◆ REQUIRED WORK: According to the Sunday book review roundup, who reviews Susan L. Carruthers's The Good Occupation?

◆ TEXT PASSAGE:
-- Opening Marker --
Sunday, January 29, 2017

Sunday Book Review Roundup

In The Guardian, Daniel Trilling reviews two books on the history of Fascism in Britain (Fascist in the Family: The Tragedy of John Beckett MP and Searching for Lord Haw-Haw: The Political Lives of William Joyce). Both “wrest control of memory away from the apologists and sympathisers who would have you believe that British fascism was never as extreme as its European counterparts.”

In the Federal Lawyer, you can read reviews of The Annotated Lincoln (edited by Harold Holzer and Thomas A. Horrocks), The Age of Deference: The Supreme Court, National Security, and the Constitutional Order (by David Rudenstine), and Leon Wildes’ John Lennon vs. The USA: The Inside Story of the Most Bitterly Contested and Influential Deportation Case in United States History (which is simultaneously “a nefarious operations of the Nixon administration; a discussion of legal and constitutional issues in a key immigration case [and] a memoir by one of our most venerated immigration attorney.”)

In the NY Times, Michael Lind reviews journalist and historian Stephen Kinzer’s The True Flag: Theodore Roosevelt, Mark Twain, and the Birth of American Empire, which locates American interventionism in the Spanish-American war. (Still curious? Dennis Drabelle reviews it in the Washington Post). Beverly Gage reviews Laurel Thatcher Ullrich’s A House full of Females: Plural Marriage and Women’s Rights in Early Mormonism, 1835-1870. Besides engaging women’s history and Mormon history, Ullrich’s book, it seems, merges traditional “women’s history” (“a straightforward exploration of women’s lives and experiences on their own terms”) and gender and sexuality studies (“sexual alternatives and the fungibility of “choice” speaks implicitly to contemporary concerns over the nature of marriage and the right of the federal government to determine its contours.”).

In the Times Literary Supplement, Gabriel Paquette reviews Caitlin Fitz’s Our Sister Republics: :The United States in an age of American Revolution and Felipe Fernandez-Armesto reviews Adam Hochschild on the Spanish Civil War along with an edited volume on the war by Pete Ayrton.

The Wall St. Journal recovers the story of four liberal wonks in the Progressive Era (see Louis Gould’s review of The House of Truth: A Washington Political Salon and the Foundations of American Liberalism by Brad Snyder), and the post-war occupation of Japan, Germany and Iraq (see Nicholas M. Gallagher’s review of The Good Occupation by Susan L. Carruthers).

In the LA Review of Books you can check out Paul Finkelman’s The Electoral College as a Pro-Slavery Tool, which reviews several takes on constitutional history, and Kate McLoughlin’s review of East West Street. And if you missed it last Monday, check out Priyanka Kumar on MLK and Gandhi.

And in the London Review of Books (book reviewers seem to have gotten a head start in the isolationism game…), you can read Stephen Sedley on British politics (“For … centuries it has been the rolling back of ministerial claims to arbitrary power, exercised by the use of the royal prerogative, that has shaped the British constitution.”) and Hilary Mantel on Susan Higginbotham’s Margaret Pole: The Countess in the Tower.

On the New Books Network you can listen to Samson Lim on his Siam’s New Detectives: Visualizing Crime and Conspiracy in Modern Thailand , Timothy Sandefur on his new book, The Permission Society: How the Ruling Class Turns Our Freedoms into Privileges and What We Can Do About It; Karen Greenberg on Rogue Justice: The Making of the Security State and Sabeel Rahman on his Democracy Against Domination (a reinterpretation of “Progressive Era economic thought for the challenges of today”).
-- Closing Marker --
◆ SUPPLIED ENTRIES:
-- Opening Marker --
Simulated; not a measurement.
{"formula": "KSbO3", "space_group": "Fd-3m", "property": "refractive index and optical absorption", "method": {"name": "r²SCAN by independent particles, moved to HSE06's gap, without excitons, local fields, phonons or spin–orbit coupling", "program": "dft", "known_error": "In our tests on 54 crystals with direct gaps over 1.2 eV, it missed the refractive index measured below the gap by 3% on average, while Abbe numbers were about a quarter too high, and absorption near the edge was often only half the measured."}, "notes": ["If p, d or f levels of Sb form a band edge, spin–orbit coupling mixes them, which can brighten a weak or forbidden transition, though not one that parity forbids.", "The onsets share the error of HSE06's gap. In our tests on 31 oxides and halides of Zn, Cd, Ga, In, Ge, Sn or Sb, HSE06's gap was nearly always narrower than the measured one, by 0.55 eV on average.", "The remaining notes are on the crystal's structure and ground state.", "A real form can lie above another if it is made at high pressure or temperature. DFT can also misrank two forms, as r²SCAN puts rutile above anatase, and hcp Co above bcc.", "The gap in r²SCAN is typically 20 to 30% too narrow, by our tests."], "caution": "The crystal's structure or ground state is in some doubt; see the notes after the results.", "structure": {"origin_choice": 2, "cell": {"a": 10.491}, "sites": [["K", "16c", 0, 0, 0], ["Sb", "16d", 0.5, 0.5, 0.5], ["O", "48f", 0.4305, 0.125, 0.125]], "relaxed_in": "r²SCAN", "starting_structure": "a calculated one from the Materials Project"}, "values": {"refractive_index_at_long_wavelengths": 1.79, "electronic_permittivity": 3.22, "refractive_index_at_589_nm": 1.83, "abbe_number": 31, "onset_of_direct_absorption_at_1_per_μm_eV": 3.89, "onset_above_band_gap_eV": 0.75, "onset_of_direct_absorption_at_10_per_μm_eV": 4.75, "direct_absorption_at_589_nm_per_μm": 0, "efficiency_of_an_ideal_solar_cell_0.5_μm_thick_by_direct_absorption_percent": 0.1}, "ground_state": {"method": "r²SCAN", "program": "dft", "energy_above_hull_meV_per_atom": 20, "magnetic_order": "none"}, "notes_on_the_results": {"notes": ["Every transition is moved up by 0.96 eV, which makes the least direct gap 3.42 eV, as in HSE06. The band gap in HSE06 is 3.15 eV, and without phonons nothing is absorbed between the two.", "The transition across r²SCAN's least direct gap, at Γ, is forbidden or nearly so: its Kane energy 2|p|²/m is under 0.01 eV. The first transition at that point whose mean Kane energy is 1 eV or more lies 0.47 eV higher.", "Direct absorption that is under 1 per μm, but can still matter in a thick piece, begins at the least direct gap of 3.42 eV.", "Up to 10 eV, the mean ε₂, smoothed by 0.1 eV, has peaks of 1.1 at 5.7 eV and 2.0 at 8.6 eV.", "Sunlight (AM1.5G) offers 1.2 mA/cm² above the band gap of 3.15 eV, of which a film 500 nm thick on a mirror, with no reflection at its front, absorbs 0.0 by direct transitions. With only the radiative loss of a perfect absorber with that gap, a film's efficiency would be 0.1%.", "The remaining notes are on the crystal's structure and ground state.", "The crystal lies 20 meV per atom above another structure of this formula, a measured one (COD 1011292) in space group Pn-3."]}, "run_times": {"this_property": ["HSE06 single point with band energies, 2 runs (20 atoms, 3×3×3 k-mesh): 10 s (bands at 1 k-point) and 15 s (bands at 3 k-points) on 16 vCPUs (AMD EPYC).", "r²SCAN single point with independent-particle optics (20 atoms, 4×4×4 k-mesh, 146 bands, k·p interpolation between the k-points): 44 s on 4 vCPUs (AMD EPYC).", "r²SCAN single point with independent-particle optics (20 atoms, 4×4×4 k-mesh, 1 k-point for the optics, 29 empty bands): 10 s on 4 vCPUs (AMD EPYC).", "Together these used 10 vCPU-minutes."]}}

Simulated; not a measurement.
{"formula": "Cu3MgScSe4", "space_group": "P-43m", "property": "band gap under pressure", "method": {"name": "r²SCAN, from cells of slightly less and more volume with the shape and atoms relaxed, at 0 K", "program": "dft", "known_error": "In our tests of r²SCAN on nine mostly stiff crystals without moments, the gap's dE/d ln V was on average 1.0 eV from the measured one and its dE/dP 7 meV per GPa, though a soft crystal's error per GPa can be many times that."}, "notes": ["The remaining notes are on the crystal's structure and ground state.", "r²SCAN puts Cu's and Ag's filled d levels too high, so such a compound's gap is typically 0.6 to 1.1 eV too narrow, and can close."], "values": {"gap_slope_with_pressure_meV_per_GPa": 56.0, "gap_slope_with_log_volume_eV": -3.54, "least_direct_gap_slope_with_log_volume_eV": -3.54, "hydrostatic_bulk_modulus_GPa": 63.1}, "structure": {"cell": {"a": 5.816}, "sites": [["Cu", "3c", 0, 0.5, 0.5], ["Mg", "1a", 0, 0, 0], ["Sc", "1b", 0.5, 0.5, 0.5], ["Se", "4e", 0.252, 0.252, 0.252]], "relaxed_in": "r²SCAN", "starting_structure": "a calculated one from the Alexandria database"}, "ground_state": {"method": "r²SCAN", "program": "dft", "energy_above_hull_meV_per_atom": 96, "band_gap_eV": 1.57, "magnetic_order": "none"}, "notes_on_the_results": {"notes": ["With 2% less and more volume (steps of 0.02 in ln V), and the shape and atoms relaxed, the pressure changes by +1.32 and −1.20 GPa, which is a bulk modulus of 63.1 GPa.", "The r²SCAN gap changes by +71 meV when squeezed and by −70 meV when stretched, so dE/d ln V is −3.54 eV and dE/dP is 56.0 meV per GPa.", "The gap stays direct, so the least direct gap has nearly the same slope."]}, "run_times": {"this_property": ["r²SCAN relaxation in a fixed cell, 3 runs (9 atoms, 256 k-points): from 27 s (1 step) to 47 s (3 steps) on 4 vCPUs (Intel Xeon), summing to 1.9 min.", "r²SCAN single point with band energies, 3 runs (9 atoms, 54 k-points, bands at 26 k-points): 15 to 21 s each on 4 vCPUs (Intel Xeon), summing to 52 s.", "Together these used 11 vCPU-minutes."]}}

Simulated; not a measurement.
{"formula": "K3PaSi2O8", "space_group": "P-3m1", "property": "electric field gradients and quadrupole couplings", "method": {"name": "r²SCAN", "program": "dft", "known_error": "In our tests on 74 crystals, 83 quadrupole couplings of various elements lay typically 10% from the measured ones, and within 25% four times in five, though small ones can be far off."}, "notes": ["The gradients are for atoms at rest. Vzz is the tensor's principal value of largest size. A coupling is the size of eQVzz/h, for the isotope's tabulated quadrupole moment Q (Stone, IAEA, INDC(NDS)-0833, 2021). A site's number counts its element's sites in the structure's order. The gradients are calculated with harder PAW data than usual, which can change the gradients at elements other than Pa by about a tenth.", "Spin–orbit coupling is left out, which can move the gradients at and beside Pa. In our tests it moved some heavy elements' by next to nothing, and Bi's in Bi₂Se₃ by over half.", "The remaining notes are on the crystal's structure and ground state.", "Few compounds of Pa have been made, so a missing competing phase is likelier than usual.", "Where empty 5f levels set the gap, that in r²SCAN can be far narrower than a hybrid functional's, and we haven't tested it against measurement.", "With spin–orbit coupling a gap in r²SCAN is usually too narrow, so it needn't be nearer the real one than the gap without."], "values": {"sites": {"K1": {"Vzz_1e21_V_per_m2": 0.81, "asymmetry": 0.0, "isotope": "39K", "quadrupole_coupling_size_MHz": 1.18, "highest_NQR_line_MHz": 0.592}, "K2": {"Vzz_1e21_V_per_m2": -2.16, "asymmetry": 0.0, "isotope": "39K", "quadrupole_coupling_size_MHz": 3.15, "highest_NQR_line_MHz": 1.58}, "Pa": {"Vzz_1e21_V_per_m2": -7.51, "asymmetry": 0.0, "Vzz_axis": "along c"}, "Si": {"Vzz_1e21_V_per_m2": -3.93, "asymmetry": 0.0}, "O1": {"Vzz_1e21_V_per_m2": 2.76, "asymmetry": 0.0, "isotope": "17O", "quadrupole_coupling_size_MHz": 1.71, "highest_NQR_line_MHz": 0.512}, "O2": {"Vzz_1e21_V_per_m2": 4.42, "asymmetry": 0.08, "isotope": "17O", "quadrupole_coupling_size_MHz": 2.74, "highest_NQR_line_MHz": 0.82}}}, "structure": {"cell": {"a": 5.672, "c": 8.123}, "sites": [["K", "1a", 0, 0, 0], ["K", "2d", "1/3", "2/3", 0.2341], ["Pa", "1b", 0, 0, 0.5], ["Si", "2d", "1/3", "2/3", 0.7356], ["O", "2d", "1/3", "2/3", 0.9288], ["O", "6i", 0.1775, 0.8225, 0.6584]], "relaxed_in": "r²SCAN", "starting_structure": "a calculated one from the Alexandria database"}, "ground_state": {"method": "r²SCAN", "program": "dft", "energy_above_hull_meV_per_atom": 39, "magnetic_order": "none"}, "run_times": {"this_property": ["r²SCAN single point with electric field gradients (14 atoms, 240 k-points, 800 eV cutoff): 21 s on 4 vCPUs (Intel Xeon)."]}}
-- Closing Marker --
◆ REPLY TO THE EXERCISE: Nicholas M. Gallagher